Wrapped object indexing tracks the location of objects that are embedded within other objects so that RPC can “find” an object’s contents even when it is wrapped. Similarly, it can be used to detect Bags and Tables to improve their representation in Explorer as well.
Reinterpreting Package IDs
If an upgraded package includes a new type, that type’s package ID will match the upgraded package’s, but types in the same package that were introduced in previous versions will retain their package IDs.
This complicates reads with filters on type: Constructing such filters requires clients to keep track of the package that introduced each type. This can be simplified using an implicit cast: A type can be supplied as 0xA::m::T and will be cast to 0xD::m::T where 0xA and 0xD are versions of the same package, with 0xD being the greatest version less than or equal to 0xA to introduce the type m::T.
This process saves significant book-keeping for clients who can now refer to all the types in a particular package by that package’s ID, and not by the IDs of the packages that introduced them.
Improvements to Dry Run
- Being able to view a stacktrace from Move when a transaction fails during dry-run would improve transaction debuggability.
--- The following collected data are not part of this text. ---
Relaxed point defects in K2Mg2PAs (P4mm)

Each is one defect in a periodic cell, named by the atoms that it adds and removes. Nearby atoms may have rearranged, and its site needn't be the most stable one. Unless it was free, the lattice is the bulk crystal's, which may come from another functional.

Mg in place of one As atom (As7K16Mg17P8, charge -2, atomic moments summing to 0.3 μB), relaxed in r2SCAN:
48
Lattice="0 8.9937 -7.6668 8.9937 0 -7.6668 -8.9937 0 -7.6668" pbc="T T T"
P -0.01 8.989 -21.686
K -0.067 8.933 -18.195
K 4.58 8.9 -18.231
K -0.015 4.501 -18.117
K -4.498 8.98 -18.117
As -2.256 6.741 -16.828
As 2.252 6.734 -16.825
Mg -0.018 2.243 -15.403
Mg 2.242 4.505 -15.402
Mg -6.756 8.979 -15.403
Mg -2.279 4.477 -15.349
Mg -4.521 6.717 -15.348
Mg 0.008 6.766 -15.348
Mg 4.494 6.753 -15.329
Mg 6.726 8.986 -15.331
P -0.019 4.504 -14.032
P 4.489 4.495 -14.019
P -4.496 8.98 -14.034
P -4.483 4.514 -13.906
P -0.031 8.969 -13.906
P 4.566 8.914 -13.835
K 2.239 2.246 -12.925
K -2.258 6.741 -12.677
K -2.187 2.236 -12.626
K 2.25 6.671 -12.626
K 6.735 6.743 -12.599
K -6.765 6.816 -12.626
K -0.099 4.582 -10.566
K -4.491 4.507 -10.464
K 4.549 4.549 -10.528
K -0.023 8.974 -10.464
Mg 2.24 2.245 -9.584
As -6.753 2.245 -9.201
As 6.749 2.234 -9.159
As -2.267 2.256 -9.159
As -2.257 6.741 -9.163
As 2.228 6.749 -9.158
Mg -2.234 0.013 -7.682
Mg 2.304 0.068 -7.679
Mg -4.495 2.247 -7.736
Mg 4.419 2.181 -7.683
Mg 0.061 2.309 -7.682
Mg 2.175 4.421 -7.678
Mg -2.246 4.499 -7.663
Mg -0.014 6.731 -7.662
P -0.088 4.573 -6.165
K 2.24 2.245 -4.985
K -2.329 2.256 -4.96

One As vacancy (As15K32Mg32P16, charge +3), relaxed in r2SCAN:
95
Lattice="8.9937 8.9937 -7.6668 8.9937 -8.9937 -7.6668 -8.9937 8.9937 -7.6668" pbc="T T T"
K 6.742 6.742 -20.322
K 11.242 6.73 -20.334
K 6.73 11.241 -20.334
K 9.001 4.491 -18.153
K 13.485 4.49 -18.152
K 8.873 8.873 -18.21
K 4.491 9.001 -18.153
K 4.49 13.485 -18.152
K 4.487 4.486 -18.136
As 2.249 2.248 -16.809
As 6.743 2.248 -16.824
As 11.242 2.249 -16.838
As 2.249 6.743 -16.823
As 6.729 6.729 -16.841
As 2.249 11.242 -16.839
Mg 4.5 2.248 -15.354
Mg 8.992 2.248 -15.369
Mg 13.493 2.248 -15.369
Mg 2.248 4.5 -15.354
Mg 8.955 6.694 -15.389
Mg 2.248 8.992 -15.369
Mg 6.695 8.955 -15.389
Mg 2.248 13.492 -15.369
Mg 6.734 0.015 -15.345
Mg 11.242 0.014 -15.341
Mg 15.749 0.015 -15.345
Mg 6.735 4.482 -15.345
Mg 11.242 4.482 -15.341
Mg 0.016 6.734 -15.345
Mg 4.482 6.735 -15.345
Mg 0.014 11.242 -15.341
Mg 4.482 11.242 -15.34
Mg 0.015 15.749 -15.345
P 0.002 0.002 -13.961
P 4.495 0.002 -13.961
P 9.001 -0.013 -13.984
P 13.482 -0.012 -13.984
P 0.002 4.495 -13.961
P 4.496 4.496 -13.962
P 9.001 4.509 -13.984
P -0.012 9.001 -13.984
P 4.509 9.001 -13.984
P -0.012 13.482 -13.984
K 2.247 2.247 -12.776
K 6.747 -2.251 -12.655
K 6.759 2.248 -12.667
K -2.251 6.747 -12.655
K 6.747 6.747 -12.654
K 2.248 6.759 -12.667
K 11.242 2.248 -12.64
K 2.248 11.242 -12.64
K 11.242 -2.102 -12.539
K 11.243 6.598 -12.54
K -2.102 11.242 -12.54
K 6.598 11.243 -12.54
K 9.005 -4.506 -10.468
K 4.619 -0.122 -10.543
K 9.002 0.007 -10.487
K 9.002 4.491 -10.486
K -0.122 4.619 -10.542
K 4.618 4.617 -10.543
K -4.506 9.004 -10.468
K 0.007 9.002 -10.487
K 4.491 9.002 -10.486
As 6.748 -6.746 -9.156
As 6.762 -2.265 -9.174
As 2.248 -2.182 -9.191
As -2.182 2.248 -9.19
As 6.678 2.249 -9.191
As -6.745 6.748 -9.157
As 2.249 6.678 -9.191
As -2.265 6.762 -9.174
As 6.762 6.762 -9.174
Mg 8.991 -6.745 -7.688
Mg 6.756 -4.513 -7.678
Mg 4.536 -2.299 -7.722
Mg 6.796 -0.039 -7.722
Mg -2.299 4.535 -7.722
Mg 6.796 4.536 -7.722
Mg -4.512 6.756 -7.678
Mg -0.038 6.796 -7.722
Mg 4.536 6.796 -7.722
Mg -6.745 8.991 -7.688
Mg 2.25 -0.275 -7.452
Mg -0.275 2.249 -7.452
Mg 4.772 2.248 -7.451
Mg 2.248 4.772 -7.451
P 4.489 -4.485 -6.318
P 0.025 0.025 -6.333
P 4.473 0.024 -6.331
P -4.485 4.489 -6.318
P 0.024 4.473 -6.331
P 4.473 4.473 -6.332
K 2.249 2.248 -4.862
K 0.012 0.012 -2.804

P in place of one Mg atom (As16K32Mg31P17, charge +3), relaxed in r2SCAN:
96
Lattice="8.9937 8.9937 -7.6668 8.9937 -8.9937 -7.6668 -8.9937 8.9937 -7.6668" pbc="T T T"
K 6.682 6.68 -20.286
K 11.241 6.682 -20.248
K 4.53 4.515 -18.158
K 9.011 4.497 -18.131
K 13.477 4.497 -18.13
K 4.496 8.994 -18.137
As 11.242 2.243 -16.811
As 6.734 2.258 -16.833
As 2.248 6.668 -16.829
As 6.75 6.747 -16.836
As 2.249 11.319 -16.829
As 2.248 1.972 -16.696
Mg 4.509 6.752 -15.362
Mg 4.509 11.234 -15.362
Mg 4.561 2.323 -15.348
Mg 9.006 2.265 -15.338
Mg 13.479 2.264 -15.339
Mg 6.774 4.528 -15.349
Mg 11.243 4.506 -15.343
Mg 9.002 6.752 -15.348
Mg 2.249 8.993 -15.347
Mg 6.751 8.994 -15.349
Mg 2.249 4.553 -15.214
Mg 2.249 13.434 -15.214
P 0.378 -0.001 -14.155
P 4.117 -0.001 -14.154
P 8.928 0 -13.973
P 13.555 -0.001 -13.974
P -0.006 4.484 -13.959
P 4.504 4.484 -13.96
P 8.994 4.502 -13.961
P 0.012 8.993 -13.991
P 4.486 8.993 -13.992
P -0.006 13.502 -13.959
K 6.808 -2.312 -12.619
K 11.242 -2.252 -12.64
K -2.311 2.311 -12.62
K 2.247 2.31 -12.582
K 6.808 2.312 -12.62
K 11.242 2.25 -12.64
K -2.247 6.756 -12.649
K 2.248 6.787 -12.605
K 6.743 6.757 -12.649
K -2.247 11.23 -12.649
K 2.248 11.199 -12.605
K 6.742 11.23 -12.649
K 8.962 -4.479 -10.49
K 0.027 0 -10.453
K 4.473 0 -10.453
K 8.998 0 -10.471
K -4.464 4.479 -10.491
K 0.016 4.498 -10.465
K 4.482 4.497 -10.464
K 8.962 4.479 -10.49
K -4.427 8.994 -10.535
K 0.041 8.994 -10.515
K 4.457 8.994 -10.516
K 8.926 8.994 -10.537
As 6.757 -6.736 -9.166
As 2.249 -2.249 -9.159
As 6.741 -2.248 -9.168
As -2.243 2.247 -9.169
As 2.248 2.248 -9.16
As 6.741 2.246 -9.169
As -2.26 6.735 -9.166
As 6.757 6.735 -9.167
As 2.248 6.75 -9.144
As -6.746 7.022 -9.029
Mg -2.162 8.994 -7.83
Mg 6.661 8.993 -7.829
Mg 8.93 -6.67 -7.681
Mg 6.718 -4.467 -7.681
Mg 4.49 -2.243 -7.681
Mg 8.982 -2.241 -7.694
Mg 2.249 0 -7.687
Mg 6.74 0 -7.683
Mg 0.008 2.242 -7.681
Mg 4.49 2.242 -7.682
Mg 8.982 2.24 -7.695
Mg -2.22 4.466 -7.682
Mg 2.249 4.487 -7.676
Mg 6.718 4.466 -7.682
Mg -4.433 6.67 -7.681
Mg 0.012 6.728 -7.671
Mg 4.486 6.729 -7.672
Mg 8.93 6.669 -7.681
P -6.745 8.993 -7.698
Mg 2.248 8.993 -7.694
P 4.498 -4.493 -6.295
P 0.002 0 -6.307
P 4.495 0 -6.308
P -4.49 4.51 -6.293
P 0 4.491 -6.294
P 4.498 4.492 -6.296
K 2.248 -2.22 -5.008
K 2.248 2.219 -5.009

Mg in place of one K atom (As16K31Mg33P16, charge +1), relaxed in r2SCAN:
96
Lattice="8.9937 8.9937 -7.6668 8.9937 -8.9937 -7.6668 -8.9937 8.9937 -7.6668" pbc="T T T"
K 6.85 6.851 -20.272
K 6.849 11.136 -20.272
K 8.996 4.528 -18.151
K 4.527 8.995 -18.152
K 4.528 4.527 -18.14
Mg 8.986 8.992 -17.034
As 2.262 2.262 -16.84
As 6.756 2.267 -16.822
As 11.232 2.267 -16.822
As 2.268 6.755 -16.821
As 6.857 6.858 -16.804
As 2.268 11.232 -16.821
Mg 8.994 2.233 -15.344
Mg 4.496 2.255 -15.346
Mg 13.491 2.255 -15.347
Mg 2.256 4.495 -15.345
Mg 6.769 4.487 -15.33
Mg 11.22 4.487 -15.33
Mg 4.488 6.768 -15.329
Mg 2.234 8.994 -15.343
Mg 4.488 11.219 -15.329
Mg 2.256 13.493 -15.344
Mg 8.995 6.66 -15.201
Mg 6.66 8.994 -15.199
P 0 0 -14.04
P 4.492 0 -13.978
P 8.993 0 -13.963
P 13.495 0 -13.981
P 0.001 4.491 -13.979
P 4.522 4.521 -13.99
P 0 8.993 -13.962
P 0.001 13.496 -13.978
P 8.994 4.462 -13.913
P 4.462 8.994 -13.913
K 6.736 -2.231 -12.623
K 11.252 -2.231 -12.625
K 2.142 -2.14 -12.602
K 2.142 2.139 -12.602
K 6.736 2.23 -12.624
K 11.251 2.229 -12.625
K -2.23 6.734 -12.624
K 2.231 6.734 -12.623
K 6.699 6.698 -12.569
K -2.23 11.253 -12.624
K 2.231 11.252 -12.624
K 4.469 -4.465 -10.473
K 8.995 -4.47 -10.455
K 4.469 0 -10.483
K 8.995 0.001 -10.47
K -4.466 4.468 -10.473
K 0.001 4.467 -10.485
K 4.469 4.466 -10.473
K 8.995 4.471 -10.455
K -4.47 8.994 -10.455
K 0 8.994 -10.471
K 4.471 8.994 -10.456
As 6.733 -6.732 -9.174
As 6.728 -2.239 -9.154
As 6.728 2.238 -9.154
As -6.732 6.732 -9.173
As -2.238 6.726 -9.155
As 2.238 6.726 -9.155
As 6.733 6.732 -9.174
As 2.139 -2.139 -9.136
As -2.137 2.137 -9.137
As 2.139 2.138 -9.136
Mg 8.994 -6.741 -7.715
Mg 6.74 -4.498 -7.679
Mg 4.507 -2.226 -7.661
Mg 8.995 -2.249 -7.674
Mg 6.761 0 -7.675
Mg 4.507 2.225 -7.661
Mg 8.995 2.249 -7.674
Mg -2.225 4.506 -7.663
Mg 2.226 4.506 -7.663
Mg 6.739 4.498 -7.679
Mg -4.498 6.739 -7.679
Mg 4.498 6.738 -7.68
Mg 8.994 6.741 -7.715
Mg 0 6.76 -7.677
Mg -6.741 8.994 -7.716
Mg -2.249 8.993 -7.674
Mg 2.248 8.993 -7.675
Mg 6.741 8.994 -7.716
Mg 2.333 0 -7.536
Mg 0.001 2.333 -7.535
P 4.474 -4.474 -6.323
P 0.001 0 -6.334
P -4.472 4.473 -6.323
P 4.473 4.473 -6.323
P 4.532 0 -6.245
P 0 4.531 -6.247
K 2.295 -2.295 -4.902
K -2.295 2.295 -4.902
K 2.295 2.294 -4.903
K 0.001 0.001 -2.809

One P vacancy (As16K32Mg32P15, charge +3), relaxed in r2SCAN:
95
Lattice="8.9937 8.9937 -7.6668 8.9937 -8.9937 -7.6668 -8.9937 8.9937 -7.6668" pbc="T T T"
K 6.604 6.605 -20.272
K 4.496 4.496 -18.141
K 8.994 4.491 -18.136
K 4.491 8.994 -18.136
As 6.749 6.749 -16.852
As 2.237 2.236 -16.81
As 6.739 2.248 -16.838
As 11.248 2.247 -16.838
As 2.247 6.739 -16.838
As 2.247 11.248 -16.838
Mg 6.764 4.512 -15.368
Mg 11.223 4.512 -15.368
Mg 8.994 6.742 -15.356
Mg 4.512 6.765 -15.368
Mg 6.742 8.994 -15.357
Mg 4.512 11.223 -15.368
Mg 4.559 2.297 -15.326
Mg 8.994 2.253 -15.349
Mg 13.428 2.297 -15.326
Mg 2.297 4.56 -15.326
Mg 2.253 8.994 -15.349
Mg 2.297 13.428 -15.326
P 4.466 0 -13.965
P 8.994 0 -13.988
P 13.521 0 -13.965
P 0 4.466 -13.965
P 4.516 4.516 -13.971
P 8.994 4.499 -13.988
P 0 8.994 -13.988
P 4.499 8.994 -13.988
P 0 13.521 -13.965
K 6.75 6.751 -12.665
K 2.389 -2.39 -12.605
K 6.765 -2.239 -12.643
K 11.222 -2.239 -12.643
K 6.765 2.238 -12.643
K 11.221 2.238 -12.643
K -2.391 2.39 -12.606
K 2.389 2.39 -12.606
K -2.24 6.765 -12.643
K 2.238 6.765 -12.643
K -2.239 11.222 -12.643
K 2.238 11.222 -12.643
K 8.994 -4.37 -10.603
K 8.994 4.371 -10.603
K -4.369 8.994 -10.603
K 4.37 8.994 -10.604
K 4.499 -4.498 -10.473
K 4.504 0 -10.47
K 8.994 0.001 -10.502
K -4.498 4.499 -10.473
K 0 4.504 -10.469
K 4.499 4.499 -10.473
K 0.001 8.994 -10.502
K 0.002 0.001 -10.325
As 6.747 -2.255 -9.171
As 2.245 -2.245 -9.186
As -2.245 2.245 -9.186
As 2.245 2.246 -9.187
As 6.747 2.255 -9.171
As -2.255 6.747 -9.171
As 2.255 6.747 -9.171
As 6.757 -6.757 -9.144
As -6.757 6.757 -9.144
As 6.757 6.757 -9.144
Mg 8.993 -6.42 -7.93
Mg 8.994 6.42 -7.931
Mg -6.42 8.993 -7.93
Mg 6.42 8.994 -7.931
Mg 6.697 -4.434 -7.659
Mg 4.482 -2.229 -7.701
Mg 8.994 -2.227 -7.714
Mg 2.251 0 -7.69
Mg 6.74 0 -7.682
Mg 4.482 2.229 -7.701
Mg 8.994 2.227 -7.714
Mg 0 2.251 -7.69
Mg 6.696 4.435 -7.659
Mg -2.229 4.482 -7.701
Mg 2.229 4.483 -7.701
Mg -4.434 6.697 -7.659
Mg 0 6.741 -7.682
Mg 4.434 6.696 -7.659
Mg -2.227 8.994 -7.714
Mg 2.227 8.994 -7.714
P 4.477 -4.477 -6.305
P 0 0 -6.33
P 4.495 0 -6.321
P -4.477 4.478 -6.305
P 0 4.495 -6.321
P 4.477 4.478 -6.305
K 2.242 -2.243 -4.998
K -2.243 2.242 -4.998
K 2.242 2.243 -4.998
K 0.001 0 -2.913

As in place of one Mg atom (As17K32Mg31P16, charge +3), relaxed in r2SCAN:
96
Lattice="8.9937 8.9937 -7.6668 8.9937 -8.9937 -7.6668 -8.9937 8.9937 -7.6668" pbc="T T T"
K 6.708 6.7 -20.295
K 11.242 6.688 -20.251
K 4.538 4.52 -18.175
K 4.498 8.994 -18.155
K 9.006 4.494 -18.141
K 13.48 4.494 -18.139
As 2.248 2.069 -16.752
As 11.242 2.24 -16.812
As 6.735 2.259 -16.845
As 2.249 6.677 -16.831
As 6.747 6.744 -16.846
As 11.242 6.742 -16.834
As 2.249 11.311 -16.831
Mg 4.568 2.336 -15.36
Mg 6.777 4.529 -15.355
Mg 11.242 4.505 -15.352
Mg 4.511 6.75 -15.371
Mg 8.999 6.755 -15.358
Mg 6.758 8.994 -15.363
Mg 4.511 11.237 -15.371
Mg 9 2.266 -15.341
Mg 13.485 2.266 -15.341
Mg 2.249 8.994 -15.342
Mg 2.248 4.554 -15.229
Mg 2.248 13.433 -15.228
P 0.262 0 -14.102
P 4.233 0.001 -14.102
P 8.925 0 -13.987
P 13.557 0 -13.987
P -0.007 4.486 -13.967
P 4.503 4.487 -13.967
P 8.994 4.503 -13.967
P 0.007 8.994 -14.005
P 4.492 8.994 -14.005
P -0.008 13.502 -13.967
K -2.241 6.755 -12.655
K 6.736 6.754 -12.654
K -2.241 11.231 -12.655
K 6.736 11.233 -12.654
K 6.779 -2.295 -12.627
K 11.242 -2.25 -12.642
K 11.242 2.25 -12.642
K -2.285 2.293 -12.628
K 2.248 2.306 -12.583
K 6.78 2.294 -12.627
K 2.248 6.784 -12.612
K 2.248 11.203 -12.612
K -4.435 8.994 -10.553
K 8.934 8.994 -10.551
K 8.956 -4.475 -10.509
K 8.994 0 -10.487
K -4.456 4.474 -10.508
K 0.013 4.501 -10.474
K 4.486 4.501 -10.472
K 8.955 4.476 -10.509
K 0.034 8.994 -10.522
K 4.465 8.994 -10.522
K 0.019 0.001 -10.442
K 4.478 0.001 -10.439
As 6.756 -6.735 -9.178
As 6.745 -2.249 -9.179
As -2.247 2.25 -9.179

- Provide a detailed breakdown of where gas was spent (per-transaction breakdown of computation cost for gas, per-object breakdown of storage costs and rebates, effects of bucketing).
- Offer
Displayoutput on objects in Dry Run.
Package Upgrade History
Currently, it can be difficult to track all the versions of a package, as each version has its own Object ID. This situation can be improved with dedicated APIs for fetching all versions of a specific package.
Verifiable Reads from Fullnode
Although the proposed architecture decouples the RPC service, indexer and storage layer from fullnodes, an RPC provider is still currently required to ingest data only from a fullnode that they trust (which often means RPC providers run their own fullnode).
A trustless interface between indexers and fullnode (where the indexer could verify the integrity of data it reads from any given fullnode) will remove this requirement, as it eliminates the risk that a node run by an adversary could “lie” to an indexer for its own benefit.
API for Exposing RPC Limits
Feature request from @FrankC01 for pysui.
Some of the validation steps that the RPC performs on transactions can be replicated on the client, by SDKs, to avoid sending requests that are guaranteed to fail. Not all validation can be moved to the client (for example, it’s difficult to predict timeouts, or estimated query complexity), but this does not diminish the value of avoiding hitting other limits ahead of time.
Facilitating this feature in SDKs requires exposing information about limits in its own API. The core RPC implementation will include the following parameters:
type Query {
serviceConfig: ServiceConfig
}
type ServiceConfig {
# Maximum level of nesting in a valid GraphQL query
maxQueryDepth: Int
# Maximum GraphQL requests that can be made per second from this service
maxRequestPerSecond: Int
# Maximum number of responses per page in paginated queries
maxPageSize: Int
}Node providers are free to extend this with their own limits, to help SDKs avoid hitting their domain-specific limits.